- **What the task requires**: According to the selected passage, how much indebtedness under the rig note was there at June 30, 2009, please?

- **Selected passage**:
>>>>>

Effective as of December 31, 2008, the Company’s defaults under the Credit Facility also resulted in a cross-default under the rig note. The remedies available to CIT in the event of default include acceleration of all principal and interest payments. Accordingly, all indebtedness under the rig note, $8.8 million at December 31, 2008 and $8.0 million at June 30, 2009, has been classified in current liabilities on the accompanying consolidated balance sheets.
The Company is in discussions with CIT regarding a forbearance agreement under which CIT would forbear to exercise its default remedies for a specified period of time. The current proposal anticipates that, as a condition to the forbearance, the secured drilling rig would be transferred to a third party, with the third party providing a guarantee of the Company’s payment obligations to CIT. There can be no assurance of the outcome of these discussions with CIT or any third party.
The third party under consideration is the party to whom the Company is obligated under certain drilling contracts. The Company would obtain release of those obligations under the forbearance agreement in discussion with CIT, in exchange for transfer of the rig.
Oil and Natural Gas Hedging Activities. The Company may address market risk by selecting instruments with fluctuating values that correlate strongly with the underlying commodity being hedged. From time to time we may enter into derivative contracts to hedge the price risks associated with a portion of anticipated future oil and natural gas production. These contracts allow the Company to predict with greater certainty the effective oil and natural gas prices to be received for our hedged production. While the use of hedging arrangements limits the downside risk of adverse price movements, it may also limit future gains from favorable movements. Under these agreements, payments are received or made based on the differential between a fixed and a variable product price. These agreements are settled in cash at or prior to expiration or exchanged for physical delivery contracts.
These hedging contracts have been designated as cash flow hedges under generally accepted accounting principles and any changes in fair value of the cash flow hedge resulting from ineffectiveness of the hedge is reported in the consolidated statement of operations as revenues; see Note 12 contained elsewhere in this report. All other changes in fair value are reported in the statement of comprehensive loss as unrealized gains or losses from hedging activities.

<<<<<

- **Information shown**:
>>>>>

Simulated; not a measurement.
{"formula": "ZnAl2SeS3", "space_group": "P1", "property": "Bader charges", "method": {"name": "r²SCAN, with Bader's analysis of the density", "program": "our DFT code", "known_error": "In our tests on over 100 crystals, our DFT code's and VASP's mean charges of an element differed by 0.01 e in the median, and by about 0.3 e at most, in perchlorates, where our DFT code's match a calculation with all the electrons."}, "notes": ["A Bader charge is not an oxidation state: in a salt it's usually smaller, and in an alloy it also counts how the atoms share the space.", "Our own script averages the atoms' charges, and gives any maximum of the density on a bond between two like atoms of a non-metal or metalloid to those atoms.", "The remaining notes are on the crystal's structure and ground state.", "The gap in r²SCAN is typically 20 to 30% too narrow, by our tests."], "structure": {"cell": {"a": 5.372, "b": 5.39, "c": 6.426, "alpha": 113.88, "beta": 114.01, "gamma": 90.69}, "sites": [["Zn", "1a", 0, 0, 0], ["Al", "1a", 0.5086, 0.491, 0.0001], ["Al", "1a", 0.7641, 0.2562, 0.5094], ["Se", "1a", 0.3849, 0.8654, 0.2738], ["S", "1a", 0.1333, 0.1308, 0.7469], ["S", "1a", 0.6261, 0.6108, 0.747], ["S", "1a", 0.875, 0.3784, 0.2555]], "relaxed_in": "r²SCAN", "starting_structure": "a calculated one from the Open Quantum Materials Database"}, "values": {"mean_charges_e": {"Zn": 0.94, "Al": 2.32, "Se": -1.31, "S": -1.42}, "mean_basin_volumes_Å3": {"Zn": 13.6, "Al": 5.5, "Se": 34.2, "S": 31.1}}, "ground_state": {"method": "r²SCAN", "program": "our DFT code", "energy_above_hull_meV_per_atom": 8, "magnetic_order": "none"}, "run_times": {"this_property": ["Our DFT code, r²SCAN single point with Bader charges (7 atoms, 294 k-points): 30 s on 4 vCPUs (AMD EPYC)."]}}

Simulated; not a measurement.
{"formula": "Y2Ir2O7", "space_group": "Fd-3m", "property": "Bader charges", "method": {"name": "r²SCAN, with Bader's analysis of the density", "program": "our DFT code", "known_error": "In our tests on over 100 crystals, our DFT code's and VASP's mean charges of an element differed by 0.01 e in the median, and by about 0.3 e at most, in perchlorates, where our DFT code's match a calculation with all the electrons."}, "notes": ["Sites are numbered by element in the order of the structure's list, and are given only where an element's atoms differ by 0.05 e or more.", "A Bader charge is not an oxidation state: in a salt it's usually smaller, and in an alloy it also counts how the atoms share the space.", "Our own script averages the atoms' charges, and gives any maximum of the density on a bond between two like atoms of a non-metal or metalloid to those atoms.", "Electrons between the atoms, as in an electride, count as an atom's unless the density has a maximum there.", "The values leave out spin–orbit coupling.", "The remaining notes are on the crystal's structure and ground state.", "Without a U, r²SCAN can turn an insulating oxide or halide with moments into a metal.", "The magnetic orders were compared without spin–orbit coupling, which is strong on Ir, and can change which is lowest.", "r²SCAN can give a metal moments that are too large, or that the real one lacks, and can choose the wrong order."], "caution": "The crystal's structure or ground state is in some doubt; see the notes after the results.", "structure": {"origin_choice": 2, "cell": {"a": 10.164}, "sites": [["Y", "16c", 0, 0, 0], ["Ir", "16d", 0.5, 0.5, 0.5], ["O", "8a", 0.125, 0.125, 0.125], ["O", "48f", 0.4128, 0.125, 0.125]], "relaxed_in": "r²SCAN", "starting_structure": "a calculated one from the Materials Project"}, "values": {"mean_charges_e": {"Y": 2.26, "Ir": 1.8, "O": -1.16}, "charges_of_unlike_sites_e": {"O1": -1.45, "O2": -1.11}, "mean_basin_volumes_Å3": {"Y": 12.1, "Ir": 12.6, "O": 11.7}}, "ground_state": {"method": "r²SCAN", "program": "our DFT code", "energy_above_hull_meV_per_atom": 0, "magnetic_order": "ferromagnetic"}, "notes_on_the_results": {"notes": ["The remaining notes are on the crystal's structure and ground state.", "The Ir ions lie on a symmetry axis and, by a rough count from the net moment, may have their d level partly filled, and no run started from a Jahn–Teller distortion that alternates from ion to ion. So r²SCAN could have missed a gap that needs such a distortion, or an order of the orbitals or charges.", "Spin–orbit coupling takes the ground state's density of states at the Fermi level from 0.25 to 0.39 per eV per atom.", "Spin–orbit coupling takes the ground state's largest spin moment from 0.50 to 0.26 μB."]}, "run_times": {"this_property": ["Our DFT code, r²SCAN single point with Bader charges (22 atoms, 432 k-points, spin-polarised): 22 s on 16 vCPUs (Intel Xeon)."]}}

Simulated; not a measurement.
{"formula": "V11Ru", "space_group": "Immm", "property": "Mössbauer parameters", "of": {"nucleus": "99Ru"}, "method": {"name": "r²SCAN", "program": "dft", "known_error": "In our tests its isomer shifts missed 11 measured ones by 0.06 mm/s on average, of a range of 1.9."}, "notes": ["The parameters are for atoms at rest. Velocities are for the γ ray of 89.4 keV. The coupling is eQVzz, for the excited level's tabulated quadrupole moment Q of +231 mb (Stone, IAEA, INDC(NDS)-0833, 2021).", "The isomer shift is against Ru metal, from the density at the nucleus by a straight line that is fitted to the measured shifts of 11 sites. Four of those are complex ions, which we calculated in salts of our own choice. We haven't compared this nucleus's calculated couplings with measured ones."], "structure": {"cell": {"a": 4.224, "b": 5.969, "c": 12.572}, "sites": [["V", "2a", 0, 0, 0], ["V", "4h", 0, 0.2503, 0.5], ["V", "4i", 0, 0, 0.3296], ["V", "4j", 0.5, 0, 0.1651], ["V", "8l", 0, 0.25, 0.1665], ["Ru", "2d", 0.5, 0, 0.5]], "relaxed_in": "r²SCAN", "starting_structure": "a guess, made by putting other elements into another crystal's structure, and relaxing or resizing it with learned potentials"}, "values": {"sites": {"Ru": {"isomer_shift_mm_per_s": 0.27, "quadrupole_coupling_mm_per_s": -0.06, "Vzz_1e21_V_per_m2": -0.81, "asymmetry": 0.67, "Vzz_axis": "along b"}}}, "ground_state": {"method": "r²SCAN", "program": "dft", "energy_above_hull_meV_per_atom": 1, "magnetic_order": "none"}, "notes_on_the_results": {"notes": ["By Löwdin's projections, Ru's d orbitals hold 7.37 electrons, and dxy + dx²−y² − (dxz + dyz)/2 − dz² is +0.02, with z along the axis of Vzz. These counts move charge from anions to cations, so they compare only between sites with like neighbours, and to about 0.03 electron. A positive imbalance makes Vzz more positive, but uneven p orbitals, which aren't counted, often outweigh it."]}, "run_times": {"this_property": ["r²SCAN single point with electric field gradients (12 atoms, 1,125 k-points): 20 s on 16 vCPUs (AMD EPYC).", "r²SCAN single point with electric field gradients (12 atoms, 540 k-points): 28 s on 4 vCPUs (AMD EPYC).", "r²SCAN single point (12 atoms, 540 k-points): 43 s on 4 vCPUs (AMD EPYC).", "Together these used 10 vCPU-minutes."]}}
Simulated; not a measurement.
{"formula": "Sr2Mg15Al2", "space_group": "R-3m", "property": "orbital make-up of the electronic states", "method": {"name": "r²SCAN, with Löwdin's projections of the states", "program": "our DFT code", "known_error": "In our tests on 61 crystals, our DFT code and VASP agreed within 0.05 eV on a centre and 1 point on a share nine times in ten, but another choice of orbitals often changes a share by 10 to 60% of itself, and typically moves a centre by 0.1 eV, or by 0.3 for an early metal's d and 0.7 for a metal's p."}, "notes": ["Our DFT code projects the states on free atoms' orbitals, made orthogonal by Löwdin's method, and our own script averages over energy, so counts and shares are approximate.", "A shell's centre is the mean energy of the middle 80% of its filled states, over all its element's atoms, and its marks are the means around their 10% and 90% points. Its count includes its share of the bonds, so a formally empty shell has one too.", "Energies are from the Fermi level, and states are counted down to −17 eV. A shell may have gaps between its marks, so its centre is a mean and needn't be a level. Weight in a distant band can pull a mark far out, and the centre too.", "Densities of states are of both spins, and are converged to about 5%, except beside narrow peaks and in dips. Those at the Fermi level are averaged over about 0.1 eV, so beside a steep edge they take in its tail.", "The empty d shell of Sr is projected on for the shares, and not for the counts.", "The d shell of Sr is wide enough to take in part of the neighbours' states, so its weight at the Fermi level can be too high."], "caution": "Some of these results are doubtful; see the notes after them.", "structure": {"cell": {"a": 10.351, "c": 15.206}, "sites": [["Sr", "6c", 0, 0, 0.3307], ["Mg", "9d", 0.5, 0, 0.5], ["Mg", "18f", 0.2935, 0, 0], ["Mg", "18h", 0.1669, 0.8331, 0.488], ["Al", "6c", 0, 0, 0.0912]], "relaxed_in": "r²SCAN", "starting_structure": "a calculated one from the Alexandria database"}, "values": {"filled_shells": {"Al 3p": {"electrons_per_atom": 3.3, "centre_eV": -2.35, "lower_mark_eV": -5.3, "upper_mark_eV": -0.5}}, "states_at_the_fermi_level_per_eV_per_atom": 0.33, "mean_states_per_eV_per_atom_in_ranges_from_the_fermi_level": {"−1.5 to 0 eV": 0.46, "−0.3 to 0 eV": 0.42, "0 to 0.3 eV": 0.29, "0 to 1.5 eV": 0.41}, "shares_at_the_fermi_level_percent": {"Sr 4d": 25, "Al 3p": 11, "the rest": 64}, "states_at_the_fermi_level_per_eV_per_atom_of_its_element": {"Sr 4d": 0.78, "Al 3p": 0.34}}, "ground_state": {"method": "r²SCAN", "program": "our DFT code", "energy_above_hull_meV_per_atom": 33, "magnetic_order": "none"}, "notes_on_the_results": {"notes": ["Within 1.5 eV of the Fermi level the density of states, per eV and atom and averaged over about 0.1 eV, is highest (0.60) at +1.40 eV. Within 1.5 eV of the Fermi level it is lowest (0.29) at +0.10 eV.", "The rest of the states lies in shells that aren't named, such as most elements' outer s, or in no orbital, as between the atoms. At the Fermi level it is so large that the named shells are a poor description. Most metals' empty p shells aren't projected on, so their neighbours' counts and shares take in part of that weight."]}, "run_times": {"this_property": ["Our DFT code, r²SCAN single point with density of states, 2 runs (19 atoms, 5×5×5 k-mesh, 9×9×9 k-mesh for the density of states): 30 s each on 16 vCPUs (AMD EPYC).", "Of these, the runs added for the analysis of the shells (methods run: r²SCAN) used 8.0 vCPU-minutes.", "Of these, the runs added for the analysis of the Fermi level (methods run: r²SCAN) used 8.0 vCPU-minutes.", "A calculation may also rest on runs that weren't added for it."]}}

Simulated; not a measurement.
{"formula": "SrAl2", "space_group": "Fd-3m", "property": "surface energy and work function", "of": {"face": "(1 0 0)", "termination": "half a plane of Al, with Sr at 1.03 Å beneath it as cut"}, "method": {"name": "r²SCAN on a slab", "program": "dft", "known_error": "In our r²SCAN tests, work functions were 0.2 eV too low on average and up to 0.7 (37 faces of 16 crystals), and five elements' mean surface energies within 21% of measurement; compounds' are untested."}, "notes": ["The surface stress is rough: in our test on one face of a metal, it went from 0.8 to 1.9 N/m with the mesh and the thickness.", "The cut leaves half of one plane on each side, and a face that ends in a whole plane can have very different values.", "The cut breaks 29.3 Sr–Al (3.43 Å), 11.7 Al–Al (2.92 Å) and 5.9 Sr–Sr (3.58 Å) bonds per nm², for the two new faces together.", "The slab is bare and stoichiometric. A learned potential (PET-OMat) chose its cut and starting positions, from which r²SCAN relaxed it. A reconstruction may have been missed, and no other thickness was tried.", "The remaining notes are on the crystal's structure and ground state.", "A real form can lie above another if it is made at high pressure or temperature. DFT can also misrank two forms, as r²SCAN puts rutile above anatase, and hcp Co above bcc."], "caution": "The crystal's structure or ground state is in some doubt; see the notes after the results.", "values": {"surface_energy_J_per_m2": 0.84, "work_function_eV": 2.87, "tensile_surface_stress_averaged_over_directions_N_per_m": 0.7, "outer_atoms_move_out_from_slab_middle_A": {"Al": -0.36}}, "structure": {"origin_choice": 2, "cell": {"a": 8.262}, "sites": [["Sr", "8a", 0.125, 0.125, 0.125], ["Al", "16d", 0.5, 0.5, 0.5]], "relaxed_in": "r²SCAN", "starting_structure": "a calculated one from the Materials Project", "slab": {"atoms": 48, "thickness_A": 16.5, "surface_cell": {"a": 5.84, "b": 11.68, "gamma": 90.0}}}, "ground_state": {"method": "r²SCAN", "program": "dft", "energy_above_hull_meV_per_atom": 16, "magnetic_order": "none"}, "notes_on_the_results": {"notes": ["Another cut of this face gives 0.92 J/m², as the mean of its two sides.", "Another cut of this face gives 0.92 J/m².", "The remaining notes are on the crystal's structure and ground state.", "The crystal lies 16 meV per atom above another structure of this formula, one from the Materials Project in space group Imma."]}, "run_times": {"this_property": ["The learned potential PET-OMat, first guess at the structure, which DFT may not use (6 atoms): 11 s on 4 vCPUs (AMD EPYC).", "The learned potential PET-OMat, screening and relaxations of candidate slabs, 4 runs (at most 112 atoms): from 38 s (1 face) to 3.0 min (7 faces) on 16 vCPUs (AMD EPYC), summing to 5.5 min.", "r²SCAN relaxation in a fixed cell, 7 runs (cell with vacuum): from 13 s (18 atoms, 49 k-points, 4 steps) to 63 s (48 atoms, 28 k-points, 5 steps) on 16 vCPUs (AMD EPYC), summing to 4.1 min.", "r²SCAN single point, 10 runs: from 12 s (18 atoms, 100 k-points, cell with vacuum) to 54 s (48 atoms, 50 k-points, cell with vacuum) on 16 vCPUs (AMD EPYC), summing to 5.1 min.", "r²SCAN single point, 3 runs (6 atoms): from 27 s (1,400 k-points) to 47 s (1,610 k-points) on 4 vCPUs (AMD EPYC), summing to 1.7 min.", "Together these used 4.0 vCPU-hours.", "These runs were for 7 cuts of its faces together."]}}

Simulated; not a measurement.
{"formula": "CsLiGa2H8", "space_group": "R-3", "property": "effective masses", "method": {"name": "r²SCAN without spin–orbit coupling or phonons, as the bare bands' conductivity masses, averaged over each edge's carriers at 300 K", "program": "The DFT code and BoltzTraP2 26.3.1", "known_error": "In our tests against HSE06 with spin–orbit coupling, r²SCAN's mean masses were 8% off for the electrons of 12 semiconductors and 13% off for the holes of nine, which were mostly too light."}, "notes": ["A carrier's mass is the harmonic mean over directions.", "The distance to the next band is the least at one k-point, among the states within 0.1 eV of the edge.", "Coordinates of k are in the reciprocal axes of the conventional cell.", "The remaining notes are on the crystal's structure and ground state.", "The gap in r²SCAN is typically 20 to 30% too narrow, by our tests."], "structure": {"cell": {"a": 5.138, "c": 23.99}, "sites": [["Cs", "3a", 0, 0, 0], ["Li", "3b", 0, 0, 0.5], ["Ga", "6c", 0, 0, 0.2351], ["H", "6c", 0, 0, 0.3017], ["H", "18f", 0.0164, 0.4004, 0.8828]], "relaxed_in": "r²SCAN", "starting_structure": "a calculated one from the Alexandria database"}, "values": {"electron_mass_mₑ": 0.61, "electron_masses_by_direction_mₑ": {"in the ab plane": 0.59, "along c": 0.66}, "electron_density_of_states_mass_mₑ": 1.5, "effective_density_of_conduction_states_at_300_K_per_cm3": 4.7e+19, "conduction_bottom_at": "zone-boundary point k = (0, 0.5, 1)", "distance_to_the_next_conduction_band_eV": 0.43, "hole_mass_mₑ": 2.8, "hole_masses_by_direction_mₑ": {"in the ab plane": 2.9, "along c": 2.6}, "hole_density_of_states_mass_mₑ": 8.8, "effective_density_of_valence_states_at_300_K_per_cm3": 6.6e+20, "valence_top_at": "near k = (0, 0.17, 0.33)", "distance_to_the_next_valence_band_eV": 0.03}, "ground_state": {"method": "r²SCAN", "program": "dft", "energy_above_hull_meV_per_atom": 12, "magnetic_order": "none"}, "run_times": {"this_property": ["r²SCAN single point with band energies, 2 runs (12 atoms, 49 k-points): 7 s (bands at 1 k-point) and 15 s (bands at 56 k-points) on 4 vCPUs (Intel Xeon).", "r²SCAN single point with band energies, 4 runs (12 atoms, 49 k-points): from 10 s (bands at 287 k-points) to 14 s (bands at 267 k-points) on 16 vCPUs (Intel Xeon), summing to 49 s.", "BoltzTraP2, band interpolation and Boltzmann transport (12 atoms, 7 bands, 570 irreducible k-points): 6 s on 4 vCPUs (AMD EPYC).", "Together these used 15 vCPU-minutes."]}}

<<<<<

- **Task solution**: $8.0 million